Africa’s economic growth needs to focus on equity…


The Heads of the African Union Commission, the Economic Commission for Africa and the African Development Bank Group have noted that Africa’s economic growth needs to focus on equity, inclusiveness, the preservation of natural capital and creation of decent jobs, especially for the youth and women, says a communiqué.

Dr Nkosana Dlamini Zuma, Chairperson of the African Union Commission (AUC), Dr Carlos Lopes, Executive Secretary of the Economic Commission for Africa (ECA), and Dr Donald Kaberuka, President of the African Development Bank Group (AfDB) met in Addis Ababa, Ethiopia, on 11 and 12 January 2013 at the New AU Conference Center where the communiqué was issued.

They firmly believe the time is ripe for a paradigm shift and a change in mindset towards realizing the vision of a continent that is integrated, prosperous and peaceful, and a dynamic force in the global arena.

They also emphasise that Africa’s challenge is economic transformation should be led by Africans. And to achieve this objective, they commit to explore all avenues for mobilizing sources of finance including tapping into Africa’s own resources and global financial opportunities.

We welcome the continent’s resilience in the face of the recent global financial and economic crises but commit to further action with all relevant stakeholders to enhance Africa’s economic independence, reduce vulnerability and diversify its relations within the global economy, they said.

However, they acknowledge that external partners have contributed to Africa’s progress through instruments such as the Africa Development Fund (ADF) to which “we remain committed.” “We will actively explore Africa’s participation in these financial mechanisms.”

To support the vision of Africa’s leaders to transform the continent over the next 50 years, they reaffirm the commitment by the three pan-African institutions to collaborate closely with Regional Economic Communities and other partners to foster the agenda of an integrated and prosperous continent.
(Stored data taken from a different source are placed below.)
## monoclinic hafnium(IV) oxide, manganese dopant on a hafnium site (Mn_Hf), spin magnetic moments of 3 and 4 μB in charge states 0 and -1, respectively
HISS results
remark: this method missed its lab check
charge-state transition level (0/−1) referenced to the VBM: 2.10 eV
charge-state transition level (0/−1) under the CBM: 4.47 eV

## InGaZnO4 (space group P2/m), vacancy of In, Ga and Zn ordered in rows, charge 0, spin 1/2, on the In site with 6 O at a mean 2.19 Å, about C1 symmetry, nucleus: O with 1 O at 1.31 Å, 1 Zn at 2.22 Å and 1 In at 2.39 Å, 1.31 Å from the atom with the most spin
r²SCAN on HSE06 geometries results
remark: the state is in doubt
integrated spin magnetization in the atom's Voronoi volume: 0.458 electrons

## ring-C6 adsorbed on Ir(111), ring-C6: a ring of bare carbon atoms
rev-vdW-DF2 results
shortest adsorbate-to-substrate C–Ir bond distance: 2.04 angstrom
largest C-C bond length inside the adsorbate: 1.47 angstrom

## Cu(110) surface
r²SCAN+rVV10 results
workfunction: 4.44 eV

## N_O in a-In2O3, at an O position whose bonds to In were 2.17, 2.18, 2.29 and 2.37 Å long before the defect was created
HSE results
remark: a learned potential made the glass; not checked against measurements, and a related check on crystals missed; one site in one model
O vacancy filling energy relative to ½N2 (q = +2 empty, q = -1 filled, EF at the CBM, negative if exothermic): 3.61 eV

## cyclo[C(CH2CH3)CH2CH2CH2CH2] adsorbed on Co(0001)
r²SCAN+rVV10//rev-vdW-DF2 results
remark: the same calculation in rev-vdW-DF2 missed its lab check
ΔEf [CH4(g)/H2(g) reference]: 5.64 eV

## bare Pnma-NiSi(010) (shortest cell edge along b), surface Si atom (bonded to 4 Ni and Si, and to Ni of the adsorbate; level with the adsorbate-free surface's top heavy atom) beside reacted Ni(CO)4 (split into C3NiO3 (on Ni and Si) and CO (on Ni)), θ = 0.89 nm⁻²
r²SCAN ΔSCF on r²SCAN+rVV10 geometries results
remark: its lab check passed, but had no case like this; the thin slab distorts; the surface is metastable, as it has a lower form; other products may be lower
binding energy Eb of the silicon 2p3/2 level with respect to the Fermi energy after calibration to one experimental line: 99.46 eV
silicon 2p3/2 core-electron binding energy shift (ΔCEBE) from the same level in the substrate: -0.11 eV
Si 2p3/2 XPS shift due to initial-state effects, measured from the substrate's own peak: 0.03 eV
final-state contribution to the Si 2p3/2 core-level shift relative to the substrate peak: -0.14 eV

## amorphous SiO2 with a surface Si-CH3 density of 4.1 nm⁻², etch step (*O)2Si(CH3)2 + HF(g) + H2O(g) → (*O)SiF(CH3)2 + *OH + H2O(g) (HF breaking the Si-O back bond, with H2O as the proton's relay), Si center, neighbors before reaction O (1.64 Å), O (1.65 Å), C (1.84 Å) and C (1.85 Å), scission of the 1.65 Å bond, 1.45 nm² cell
RPBE//r²SCAN+rVV10 results
remark: r2SCAN+rVV10 missed its lab check on barriers; may include the release of crowding strain; one patch of a glass that a learned potential made; one site of one small amorphous model
TS energy relative to isolated reactants: 1.09 eV
transition-state energy relative to the adsorbed products: 1.39 eV

## elemental silicon (Si), tantalum interstitial (Ta_i), charge 0, spin 1/2, about C3v symmetry, nucleus: Si with 4 Si at 2.34 to 2.35 Å, 4.53 Å from the atom with the most spin, mean of 3 alike
r²SCAN on HSE06 geometries results
remark: sensitive to the k-mesh
integrated spin magnetization in the atom's Voronoi volume: 0.006 electrons

## the gas-phase dissociative electron attachment e⁻ + TeF6 → TeF5 + F⁻
B2GP-PLYP-D3(BJ)//ωB97X-D3(BJ) results
remark: not checked against measurements
thermochemical threshold Eth(0 K): 0.86 eV

## amorphous In-Ga-Zn-O (In:Ga:Zn = 2:1:1), O atom (bonded to 2 In and 1 Ga at 1.86 to 2.13 Å), non-defective cell, melt-quench realization 5
LAK on r²SCAN geometries results
remark: such values missed their lab check; a learned potential made the glass
¹⁷O QCC (C_Q): 4.87 MHz

## amorphous Al2O3 with 7.2 OH per nm², reaction O-H* + GeH4 → O-GeH3* + H2, 1.11 nm² cell
r²SCAN+rVV10 results
remark: not checked against measurements; one patch of a glass that a learned potential made; other bonds change too; the slab has a lower form
ΔEr for forming the adsorbed products from the non-interacting reactants: -0.25 eV
E(separated products) − E(separated reactants): -0.17 eV
gaseous product desorption energy: 0.08 eV

## gaseous Si(CF3)Cl2, name: dichloro(trifluoromethyl)silicon
ωB97M-V without VV10//ωB97X-D3(BJ) results
remark: not checked against measurements
average static electronic dipole polarizability: 10.5 Å^3

## one potassium atom on a free-standing graphene sheet with a single carbon vacancy
RPBE on r²SCAN+rVV10 geometries results
remark: the same calculation in r2SCAN+rVV10 missed its lab check
Eb at the lowest-energy site, relative to the free atom (positive = bound): 2.02 eV
penetration transition-state energy vs. free atom: 6.75 eV
ΔE at the most stable site, relative to an adatom on the defect-free sheet: -1.13 eV
transition-state energy for passing through the sheet, relative to an adatom on the pristine sheet: 7.63 eV

## H_i near the a-HfO2/a-In2O3 interface, depth of 0.5 Å in amorphous HfO2 from interface 2, 1 O neighbor(s) in charge state +1, 2 In neighbor(s) in charge state -1
HSE results
remark: one site in one model; one charge is only metastable; its depth differs with its charge; this method missed its lab check; includes rebonding
vertical transition level relative to the a-In2O3 valence band maximum, q = 0 → +1: 0.71 eV
energy gained by relaxing the defect in charge state +1 from the geometry of charge state 0: 4.72 eV
ΔQ (+1/0): 7.4 amu^½ Å

## [Ta(C6H6O7)(OH)3(H2O)] (solvent: water), distorted octahedral, singlet, ligand bound by 1 alcohol O and 1 carboxyl O, protonated at carboxyl O ×2; ligand, in any protonation state: citrate
ωB97M-V/SMD//B3LYP-D4 with no outer waters results
Ta IAO atomic charge: 2.00 e
intrinsic atomic orbital charge on the citrate ligand: -1.08 e
mean IAO partial charge on the OH ligands: -0.35 e
IAO charge on the water ligand: 0.13 e
IAO partial charge of the most positively charged hydrogen atom: 0.437 e

## CH3NH* dissociation to CH2NH* + H* at the (321) surface of molybdenum
rev-vdW-DF2 results
remark: this method missed its lab check
barrier height from the adsorbed reactant to the transition state: 0.50 eV

## orthorhombic titanium disilicide (TiSi2) (space group #70), fluorine interstitial (F_i), a further low-energy defect structure, host Si shifted out of lattice positions, 2 Si and 1 Ti around the F atom, which lies 1.14 Å from the closest ideal Si site
RPBE on rescaled r²SCAN geometries results
remark: not checked against measurements
relative energy (above r2SCAN's most stable site, which has F next to 1 Si and 2 Ti, host Si displaced off the lattice sites; without zero-point energy): -0.03 eV

## pair of neutral N and Sr atoms in vacuum, lowest state identified, spin-unrestricted SCF
scalar-relativistic r²SCAN results
net unpaired electron count at an internuclear distance of 1.6 Å: 1
net unpaired electron count at an internuclear distance of 1.8 Å: 1
net unpaired electron count at an internuclear distance of 2 Å: 1

## hexagonal germanium(IV) oxide, germanium vacancy (V_Ge), energetically preferred configuration in each charge state
HSE results
remark: not checked against measurements
charge-state transition level (0/−2) referenced to the VBM: 3.66 eV

## unsupported (001) nanosheet comprising 6 cationic layers of orthorhombic Pbcn-Hf0.5Zr0.5O2, indexing cell: 5.0 × 5.7 × 5.2 Å, cation order: alternating Hf/Zr planes, H2O coverage: 1 per 28 Å² cell on each face
r²SCAN+rVV10 results
remark: not checked against measurements
average metal–OH bond length of surface μ_2-OH: 2.12 angstrom
mean Bader charge of surface μ_2-OH: -0.69 e

## an O vacancy with added S near the interface of amorphous Al2O3 on amorphous InGaZnO4, 6.4 Å into the amorphous InGaZnO4 from interface 1
TASK results
remark: one site in one model; its depth differs with its charge; the same calculation in HSE06 missed its lab check
defect level (+2/0) above EV of a-InGaZnO4: 1.25 eV

## WN (space group Pm-3m), interstitial Ni
r²SCAN results
Bader charge on Ni: 1.04 e
atomic magnetic moment of nickel: 1.35 μ_B
V_rel: 6.7 Å^3
shortest Ni-N interatomic distance: 2.05 angstrom

## magnesium monoxide (MgO), boron dopant on a magnesium site (B_Mg), BTE-RTA, T = 300 K, off-centre B with q = +1, n_def = 1 × 10^20 cm^-3, phonon–electron scattering omitted
HSE06 (partly with r²SCAN force constants) + T-matrix and Boltzmann transport results
remark: the same calculation in r2SCAN missed its lab check on dopants that give free carriers; the defect's scattering is probably a little low
frequency up to which the spectral thermal conductivity integrates to 50% of κ_lat: 5.1 THz
phonon MFP at 50% thermal conductivity accumulation: 38 nm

And have agreed to engage with Africa’s leaders and peoples in articulating and preparing such an African led transformation agenda for the next 50 years. 
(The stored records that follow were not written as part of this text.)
orthorhombic Ga4PAs2Sb [#38] / PET-OMat-S (machine-learned potential) / shear modulus (Hill average) 35.92 GPa / Young's modulus (Hill average) 89.01 GPa
tetragonal TiO2 [#136], in the unit cell of SnO2 / PET-OMat-S (machine-learned potential) / shear modulus (Hill average) 68.57 GPa / Young's modulus (Hill average) 159.1 GPa / elastic constant C11 119.1 GPa / elastic constant C12 13.66 GPa / elastic constant C13 77.37 GPa / elastic constant C33 239.3 GPa; vs measured: unstrained TiO2 (rutile, P42/mnm): shear modulus = 109.48 GPa (single crystal, 298 K, Hill average from single-crystal constants, Brillouin scattering), Young's modulus = 283 GPa (ceramic), C11 = 271.43 GPa (single crystal, 298 K), C12 = 173.3 GPa (single crystal), C13 = 149 GPa (single crystal, 293 K), C33 = 484 GPa (single crystal, 298 K, adiabatic)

Simulation summary

crystal  symmetry  theory  mean bond length at the Ru site for 12-fold coordination [Å]
Al5 Co2 Pt1 Ru2  C2/m, #12  r2SCAN  2.638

Simulation summary

C8H12ClNO6 (P-1, triclinic) by r2SCAN+rVV10 -> Cl quadrupolar coupling constant CQ (absolute value) 1.63 MHz, highest Cl NQR frequency 0.865 MHz
W3CrB2 (Fmm2, orthorhombic) by r²SCAN -> B quadrupolar coupling constant CQ (absolute value) 1.19 MHz, highest B NQR frequency 0.599 MHz
Pb3MgNb2O9 (Cm) by r²SCAN -> Nb quadrupolar coupling constant CQ (absolute value) 74.0 MHz, highest Nb NQR frequency 12.3 MHz
BaAu4Al4 (P42/nmc) by r²SCAN -> Al quadrupolar coupling constant CQ (absolute value) 2.95 MHz, highest Al NQR frequency 0.882 MHz
Sr2NiRuO6 (P4/mnc, tetragonal) by r2SCAN+U -> Ni quadrupolar coupling constant CQ (absolute value) 3.26 MHz, highest Ni NQR frequency 1.63 MHz, Ru-site Vzz -0.61 ×10²¹ V/m², Ru quadrupolar asymmetry parameter ηQ 0.00, Ru quadrupolar coupling constant CQ (absolute value) 6.84 MHz, highest Ru NQR frequency 2.05 MHz
Ba2BiCoO5 (Cmc2_1, orthorhombic) by r2SCAN+U -> Co quadrupolar coupling constant CQ (absolute value) 74.3 MHz, highest Co NQR frequency 15.2 MHz
CaAgGa2Al (I-4m2, tetragonal) by r²SCAN -> Al quadrupolar coupling constant CQ (absolute value) 3.64 MHz, highest Al NQR frequency 1.09 MHz
ScNi6Si6 (P6/mmm, hexagonal) by r²SCAN -> Ni quadrupolar coupling constant CQ (absolute value) 9.53 MHz, highest Ni NQR frequency 4.89 MHz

“We shall pursue this discussion in the upcoming African Union meetings and through consultations with Regional Economic Communities, Partners and other stakeholders to realize the vision of the African Renaisance,” they promised.

Individually, they said they are mindful of the roles and responsibilities of their (three) institutions for Africa’s development, and the need to coordinate their activities in setting the agenda to support Africa’s socio-economic transformation as they commemorate the 50th Anniversary of the OAU/AU in May 2013

They also recognize the progress the continent has made in several areas, including peace, and security, good governance, economic growth, regional integration and attracting investments.

They reflected on the key challenges, opportunities and priorities facing Africa going forward, drawing on the experience of the last 50 years.